The Chief Justice of the State allowed an appeal November 6, 1939, and November 8, 1939, executed a certificate in which he enumerated the constitutional questions presented by the second petition for rehearing; stated that the court entertained the petition, and explicitly overruled each of the contentions made therein; certified [314 U.S. 219, 222] that the decision denying rehearing 'is to be interpreted and considered as holding against the appellant's contention that his rights under the Fourteenth Amendment to the Constitution of the United States ... were violated'; and concluded: 'It ordered that this certificate be filed in this court and made part of the record on appeal to the Supreme Court of the United States.' On the record so made this Court has jurisdiction to review the judgment. 3
The appellant did not draw in question the constitutional validity of any statute of California. We, therefore, dismissed the appeal4 but, treating the papers as a petition for certiorari,5 we granted the writ. This case is No. 4.
October 31, 1939, the petitioner prayed the Supreme Court of California for a writ of habeas corpus on the theory that his trial and conviction had deprived him of his life without due process. He submitted affidavits of one Hope, who had turned state's evidence against him. In these Hope asserted that his testimony was false, had been coerced by threats and induced by promises of leniency and by fraud.
November 9, 1939, habeas corpus was denied, without prejudice. The Chief Justice of California allowed an appeal and made, and ordered filed of record, a certificate respecting the constitutional questions presented and decided by the court, similar to that entered in No. 4. We followed the same course as in No. 4 and the case is here as No. 5.
The appeals were presented in forma pauperis. The typewritten record is of great length. In the belief that [314 U.S. 219, 223] only by briefs and oral argument, and on a record printed by the court, could proper consideration and decision be had of certain apparently important questions presented, we issued the writs. The cases were argued at the October 1940 term, and the judgments were affirmed by a divided Court. A petition for rehearing before a full Court was granted, the affirmances set aside, and the causes set for rehearing at this term. 6
The petitioner, who used, and was commonly known by, the name of Robert S. James (and will be so called), and one Hope were indicted May 6, 1936, for the murder of James' wife on August 5, 1935. Hope pleaded guilty and was sentenced to life imprisonment. James pleaded not guilty, was tried, convicted, and sentenced to death. The trial was a long one in which the petitioner made objections to rulings and to the charge, which raise questions of state law decided by the opinion below, with which we have no concern. We shall refer only to so much of the evidence as bears upon the constitutional questions open here.

**Work task 1:** List all the dates in 1939 that the court opinion mentions, in order of appearance, and state what happened on each.
**Work task 2:**
Decide whether each statement below agrees with the court opinion, answering yes or no and quoting the words that settle it.
(a) The appellant questioned whether a California statute was constitutionally valid.
(b) After argument at the October 1940 term, a divided Court affirmed the judgments.
(c) Hope entered a plea of not guilty.
**Work task 3:**
Using the court opinion, answer these questions in full sentences.
(a) Under which amendment to the Constitution of the United States did the appellant contend that his rights were violated?
(b) In what form were the appeals presented?
(c) What sentence did James receive?

**Data section:**

DFT results

With HSE06, we obtain for the (100) surface of Ba5Mg (C2/m) (6.8 Å film) (remark: doubtful: it includes the strain energy of another functional's geometry) a surface energy γ of 0.30 J/m2.

With r2SCAN+SOC, we obtain for substitutional palladium on the iridium site (PdIr) in InIr2Sc (P4/mmm) (substituted fraction x = 1/16) (remark: doubtful: it includes the strain energy of another functional's geometry) a substitution energy E_sub of -0.31 eV.

Calculations on a neutral interstitial hydrogen atom (H_{i}) in Ir4TiLa2Ge3 (P-4m2) (supercell size: 30 atoms) with r2SCAN yield an average DOS within approximately ±0.4 eV of the Fermi level of 0.620 states/eV per atom.

Calculations on substitutional arsenic on the sulfur site (AsS) (site 7 of 7) in SnW3S7Se (P3m1) (substituted fraction x = 1/21) with PET-OMAD-S (machine-learned potential) (remark: doubtful: it includes the strain energy of another functional's geometry) yield a substitution energy E_sub of 1.57 eV.

Calculations on an AgLaOSe(100) slab (P4/nmm) (slab thickness = 10.2 Å) with HISS yield an ionization energy of 4.30 eV.

With TM, we obtain for substitutional strontium on the titanium site (SrTi) in delta′-Ti2N (substituted fraction x = 1/20) an average DOS within approximately ±0.4 eV of the Fermi level of 0.559 states/eV per atom.

With vdW-DF2, we obtain for NiCoP (P4/nmm) an average DOS within approximately ±0.4 eV of the Fermi level of 0.392 states/eV per atom.

Calculations on a CrN(11-20) slab (P6_3/mmc) (slab thickness = 5.3 Å) with PBEsol yield an average DOS within approximately ±0.2 eV of the Fermi level of 0.651 states/eV per atom, a spin polarization around the Fermi energy of 7.44 % and a maximum atom-resolved spin moment of 1.038 Bohr magnetons.

With GAM, we obtain for an Al3NiY3Ge2(10-10) slab (P-62m) (slab thickness = 6.0 Å) an average DOS within approximately ±0.2 eV of the Fermi level of 0.447 states/eV per atom.

With PBEsol, we obtain for Sn2Ge8S2TeSe7 (Pm) a mixing enthalpy with respect to R3m SnGe4SSe4 and R3m SnGe4STe4 of 4.767 meV/atom.

Calculations on MoNbHf4C6 (Amm2) with mBEEF (remark: doubtful: it includes the strain energy of another functional's geometry) yield a formation enthalpy of -0.59 eV per atom.

With HISS+SOC, we obtain for the (100) surface of Pb2SeTe (I41/amd) (15.7 Å film) an ionization energy of 4.77 eV.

**Problem solution 1:**
- November 6, 1939: The Chief Justice of the State allowed an appeal.
- November 8, 1939: The Chief Justice of the State executed a certificate in which he enumerated the constitutional questions presented by the second petition for rehearing.
- October 31, 1939: The petitioner prayed the Supreme Court of California for a writ of habeas corpus.
- November 9, 1939: Habeas corpus was denied, without prejudice.

**Problem solution 2:**
(a) No: "The appellant did not draw in question the constitutional validity of any statute of California."
(b) Yes: "The cases were argued at the October 1940 term, and the judgments were affirmed by a divided Court."
(c) No: "Hope pleaded guilty and was sentenced to life imprisonment."

**Problem solution 3:**
(a) The appellant contended that his rights under the Fourteenth Amendment were violated.
(b) The appeals were presented in forma pauperis.
(c) James was sentenced to death.